Related to this is the fact that a lot of the issues that deal with the child are under the Concurrent Legislative List in Part II of Second Schedule of the 1999 Constitution. The implication of this is that state houses of assembly have the constitutional responsibility of making laws on these issues for their individual states. For the emancipation of the Nigerian child therefore, stakeholders must push for the domestication of the Child Rights Act (CRA) (which was passed into law by the National Assembly in 2003 in line with Section 12 of the Constitution) in all states. The CRA is the domestication of the United Nations Convention on the Rights of the Child, 1989
Now the CRA deals with more than the issue of child marriage.
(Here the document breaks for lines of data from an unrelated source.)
Calculated properties

- AlInNi2O5 [C2/m, monoclinic]: r2SCAN+U (remark: the magnetic order is undecided) maximum on-site magnetic moment 1.71 μ_B, E(lowest non-FM order) − E(FM) -51 meV per magnetic atom
- Nb2S2Se [P1, triclinic]: r2SCAN+rVV10 maximum on-site magnetic moment 1.12 μ_B, volume magnetization μ_0M 0.12 T, E(lowest non-FM order) − E(FM) 3 meV per magnetic atom
- CrCoIrPdPtZn3 [Pmma]: r2SCAN meta-GGA maximum on-site magnetic moment 1.95 μ_B, volume magnetization μ_0M 0.00 T, absolute value of the spin polarization at E_F 0.00 %, E(lowest non-FM order) − E(FM) -41 meV per magnetic atom
- Ni2Sc2Te5 [P4/mmm, tetragonal]: r2SCAN+rVV10 maximum on-site magnetic moment 0.90 μ_B, volume magnetization μ_0M 0.00 T, absolute value of the spin polarization at E_F 0.00 %, E(lowest non-FM order) − E(FM) -88 meV per magnetic atom
- AlMo5O9 [P-3, trigonal]: r2SCAN+U maximum on-site magnetic moment 1.75 μ_B, volume magnetization μ_0M 0.00 T, E(lowest non-FM order) − E(FM) -276 meV per magnetic atom
- B3BiSc4 [Cmme, orthorhombic]: r2SCAN meta-GGA maximum on-site magnetic moment 0.32 μ_B, volume magnetization μ_0M 0.02 T, absolute value of the spin polarization at E_F 2 %
- FIr2O3 [P-1, triclinic]: r2SCAN meta-GGA (remark: the magnetic order is undecided) maximum on-site magnetic moment 0.20 μ_B, volume magnetization μ_0M 0.00 T, absolute value of the spin polarization at E_F 0.00 %, E(lowest non-FM order) − E(FM) -4 meV per magnetic atom
- CSr6 [C2/m, monoclinic]: r2SCAN meta-GGA (remark: the magnetic order is undecided) maximum on-site magnetic moment 0.08 μ_B, volume magnetization μ_0M 0.02 T, absolute value of the spin polarization at E_F 3 %
- ZnCrTiSe3S [P3m1]: r2SCAN+rVV10 (remark: the magnetic order is undecided) maximum on-site magnetic moment 2.90 μ_B, volume magnetization μ_0M 0.16 T, E(lowest non-FM order) − E(FM) -8 meV per magnetic atom
- CoMnNaRbSe3 [C2/c, monoclinic]: r2SCAN meta-GGA (remark: the magnetic order is undecided) maximum on-site magnetic moment 4.19 μ_B, volume magnetization μ_0M 0.12 T, E(lowest non-FM order) − E(FM) -140 meV per magnetic atom
- PoTi2 [P4/nmm, tetragonal]: r2SCAN meta-GGA maximum on-site magnetic moment 1.53 μ_B, volume magnetization μ_0M 0.00 T, absolute value of the spin polarization at E_F 0.00 %, E(lowest non-FM order) − E(FM) -80 meV per magnetic atom
- BaMn2O4 [I41/a]: r2SCAN meta-GGA maximum on-site magnetic moment 3.10 μ_B, volume magnetization μ_0M 0.00 T, E(lowest non-FM order) − E(FM) -55 meV per magnetic atom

In twenty-four parts and eleven schedules, it entrenches the rights to the child to survival and development, the right to a name, to freedom of association and peaceful assembly, to freedom of thought, freedom to a private and family life, freedom from discrimination, freedom to dignity, parental care and protection, health and health care services as well as freedom to leisure, recreation and cultural activities. It protects the child against a plethora of possible abuses. It specifies the right of the child to free, compulsory and universal primary education even as it encourages the need for secondary education for every child or the alternative opportunity to learn an appropriate trade. Not even an unwanted pregnancy should stop a girl from completing basic education in the eye of the CRA. States however have to domesticate this law for it to be operational in their states.
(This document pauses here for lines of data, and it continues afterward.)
1. amorphous SiO2 with 4.1 OH per nm², inhibitor layer of (diethylamino)trimethylsilane (bound by SiMe3(NEt2) + H* → SiC3H9* + C4H11N), 1.45 nm² cell: rev-vdW-DF2//r2SCAN+rVV10 (remark: r2SCAN+rVV10 missed its lab check on layers' densities and losses; one patch of a glass that a learned potential made; the slab has a lower form) saturation coverage, until sites run out or further molecules gain over 0.5 eV less than the first 2.8 molecules per nm²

{"formula": "a-InGaZnO4 (cooling rate 270 K/ps)", "case": "O atom (bonded to 1 In, 1 Ga and 1 Zn; 4.00 Å from the defect) at an O vacancy (charge +2; the missing O was bonded to 1 In and 2 Zn; nearest metals Zn at 1.9 Å, Zn at 2.3 Å, In at 2.4 Å, Zn at 3.3 Å and In at 3.3 Å)", "xc": "LAK on r2SCAN geometries", "remark": "such values missed their lab check; a learned potential made the glass", "¹⁷O NMR quadrupolar coupling parameter C_Q [MHz]": 5.95}
{"formula": "gas-phase reaction MoO2I2 + H2 → MoO2HI + HI", "xc": "r2SCAN-D4//PBE0-D3(BJ)", "remark": "not checked against measurements", "molar enthalpy of reaction, Δ_rH_m, at 298 K [kJ/mol]": 139.3}
{"formula": "adsorbate-free W (110) facet", "case": "C atom (bonded to 3 H and C; one of 3 alike) of intact adsorbed (2,4-dimethylpentadienyl)(ethylcyclopentadienyl)ruthenium, 0.88 nm⁻² coverage", "xc": "PBEsol ΔSCF on r2SCAN+rVV10 geometries", "remark": "its lab check passed, but had no case like this; partly dissociated, with a bond stretched by over 18%", "C 1s core-level binding energy (CLBE, Fermi-level reference, aligned to one measured peak) [eV]": 285.00}
{"formula": "interstitial O in non-crystalline In-Ga oxide of metal ratio In:Ga = 1:1", "case": "at a site where it rests at charge 0 as a peroxide ion, with O bonded to Ga at 1.92 Å, Ga at 2.08 Å, In at 2.56 Å, and O bonded to Ga at 2.07 Å, In at 2.12 Å, Fermi level at the conduction band minimum, against ½O2", "xc": "r2SCAN", "remark": "a learned potential made the glass; not checked against measurements, and a related check on crystals missed; a single hole may be bound too weakly; one site in one model", "formation energy at charge -1 [eV]": 0.47}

r2SCAN meta-GGA gives Ti8IrPt7Ge8 (Pm) a magnetic moment per atom of 0.00 μB/atom.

Computed values

PBEsol run on V2CrB6 (space group P6/mmm) finished: atomic volume = 7.6 Å^3/atom
PBEsol run on GaAlSe2 (space group I4/mcm), +1.5% biaxial strain in the (001) plane, other dimensions held finished: strain energy E_s = 2.056 meV atom⁻¹, avg. in-plane stress (+ = tension) = 1.054 GPa
r2SCAN run on Pt2Cu3Ga2 (space group R3m) finished: ρ = 12.34 g/cm^3, average nearest-neighbour interatomic distance = 2.594 Å, unit-cell parameter a = 2.785 Å, lattice constant c = 43.29 Å, mean distance between the gallium site and the 12 closest atoms = 2.687 Å
MGGAC run on Ca4Hf3O10 (space group I4/mmm), on the lattice of Sr4Hf3O10 finished: m_e* = 0.56 m_e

r²SCAN run on orthorhombic ordered In0.2Ga0.8N (Imm2, #44) finished: conduction-band effective mass = 0.14 m0
r2SCAN+D3(BJ) run on orthorhombic ScZnAlO4 (Imma, #74) finished: conduction-band effective mass = 0.40 m0
vdW-DF-cx run on triclinic HfSnPtSeS5 (P1, #1) (remark: doubtful) finished: conduction-band effective mass = 0.88 m0
r2SCAN+rVV10 run on Cs2MgPbS4 (I-42m) (remark: doubtful) finished: conduction-band effective mass = 0.61 m0
TASK run on tetragonal RbNa2BN2 (I4/mmm, #139) finished: conduction-band effective mass = 0.43 m0
r2SCAN+D3(BJ)-ATM run on orthorhombic ordered Cs0.5Rb0.5O (C222_1, #20) finished: conduction-band effective mass = 1.11 m0
r2SCAN+rVV10 run on trigonal InMnGaF6 (P312, #149) finished: conduction-band effective mass = 0.50 m0
PBEsol run on rhombohedral GaAl2B2N5 (R3m, #160) finished: conduction-band effective mass = 0.42 m0
LDA run on tetragonal Cd4SSe2Te (P-4m2, #115) finished: conduction-band effective mass = 0.04 m0
r²SCAN run on monoclinic Fr4Ag3AuS4 (C2/m, #12) finished: conduction-band effective mass = 0.36 m0
PBEsol run on rhombohedral CsLi2AsBr6 (R-3, #148) finished: conduction-band effective mass = 0.74 m0
HISS run on orthorhombic La2In2O2Se3S (Pmc2_1, #26) finished: conduction-band effective mass = 0.38 m0
rev-vdW-DF2 run on monoclinic Cs2CaZn2Se3S (Cm, #8) finished: conduction-band effective mass = 0.23 m0
PBEsol run on trigonal Na2CdSTe (P3m1, #156) finished: conduction-band effective mass = 0.13 m0
rSCAN run on cubic Ba2AlTaO6 (barium aluminum tantalate) (Fm-3m, #225) finished: conduction-band effective mass = 0.92 m0
optB86b-vdW run on triclinic CaMg2Al2Se6 (P1, #1) finished: conduction-band effective mass = 0.29 m0
PBEsol run on LaBiO4 (C2/c) finished: conduction-band effective mass = 0.37 m0
revTPSS run on rhombohedral NaRhSe2 (R3m, #160) finished: conduction-band effective mass = 0.26 m0
HSE06 run on rhombohedral ordered Cd0.6Hg0.4Te (R3m, #160) finished: conduction-band effective mass = 0.05 m0
PBEsol run on ZrCoAs (F-43m) (remark: doubtful) finished: conduction-band effective mass = 2.30 m0
r²SCAN run on tetragonal K2MgSnS4 (I-42m, #121) finished: conduction-band effective mass = 0.44 m0
HLE17 run on monoclinic MgInAlSe2S2 (C2, #5) finished: conduction-band effective mass = 0.35 m0
LDA run on In2S2Te (I41md) finished: conduction-band effective mass = 0.20 m0
LDA run on K2Rb2SeTe (R3m) finished: conduction-band effective mass = 0.28 m0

It is common knowledge that 12 out of the 36 states in the country have still not domesticated the Child Rights and that a lot of those who have domesticated the law merely adorn their shelves with it. Reversing this current situation is what I consider to be most paramount to Nigerians who have interest in the future of our country.
However, this cannot be a short distance race that would end with just one or two visits. It is a tedious process which must start with breaking the barrier of ignorance amongst parents and community leaders in states that have not domesticated the law. Hopefully, this would make communities begin to demand the passage and implementation of the law. This enlightenment drive, which must be ceaseless, should include legislators and even Governors of errant states.
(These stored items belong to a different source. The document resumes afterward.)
Simulation summary

## an isolated pair of neutral Li and Fe atoms, lowest electronic state found, the interaction energy over the bare nuclei's repulsion
scalar-relativistic r2SCAN results
remark: not checked against measurements
screening function of the repulsive pair potential at 1.3 Å: 0.00411
screening function of the repulsive pair potential at 1.4 Å: 0.00278
screening function of the repulsive pair potential at 1.5 Å: 0.00170
screening function of the repulsive pair potential at 1.6 Å: 0.000778
screening function of the repulsive pair potential at 1.8 Å: -0.000650
screening function of the repulsive pair potential at 2 Å: -0.00160

## a free-standing (01-12) film of 8 cation layers cut from α (corundum, R-3c) Al2O3, indexed on a 4.8 × 4.8 × 13.0 Å cell, with 2 HF taken up on each face per 24 Å² cell
r2SCAN+rVV10 results
remark: not checked against measurements
average bond distance in metal layer 1 counting inward from the surface (mean of top and bottom): 1.856 Å
average bond distance in metal layer 2 counting inward from the surface (mean of top and bottom): 1.896 Å
average bond distance in metal layer 3 counting inward from the surface (mean of top and bottom): 1.901 Å
average bond distance in metal layer 4 counting inward from the surface (mean of top and bottom): 1.898 Å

DFT results

Calculations on RuO4 adsorbed on dried a-SiO₂ with strained, exposed Si sites and 1.4 free OH/nm² (surface cell area 1.45 nm², p = 10 Pa) with transition-state theory on HSE06-D3(BJ)//r2SCAN+rVV10 (remark: not checked against measurements; one patch of a glass that a learned potential made; the slab has a lower form) yield a log10 of the equilibrium fractional coverage by the intact molecule, ignoring reactions (250 °C) of -6.5.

## InGaSeTe in #69
PBE results
lowest optical-branch frequency at the BZ center (negative for an imaginary mode): -31.69 cm^-1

As child rights advocate and UNICEF Consultant, Taiwo Akinlami pointed out, quoting a UNICEF document in a recent article: “responding to child abuse cases is four times expensive as child protection and protecting children against violence and abuse…’
Of course it is easy to do the best for our own children and imagine that we have no responsibility to other children but we would be grossly mistaken here, as this exposes our children to the risk of the frustration which majority of deprived children are bound to vent in future. This has actually begun to manifest in how vulnerable children have become instruments in the hands of terrorists. Borrowing the words of Mahatma Gandhi, late political and spiritual leader of India, “If we are to teach real peace in this world, and if we are to carry on a real war against war, we shall have to begin with the children.” It is a tedious, long process from which we cannot retire just yet.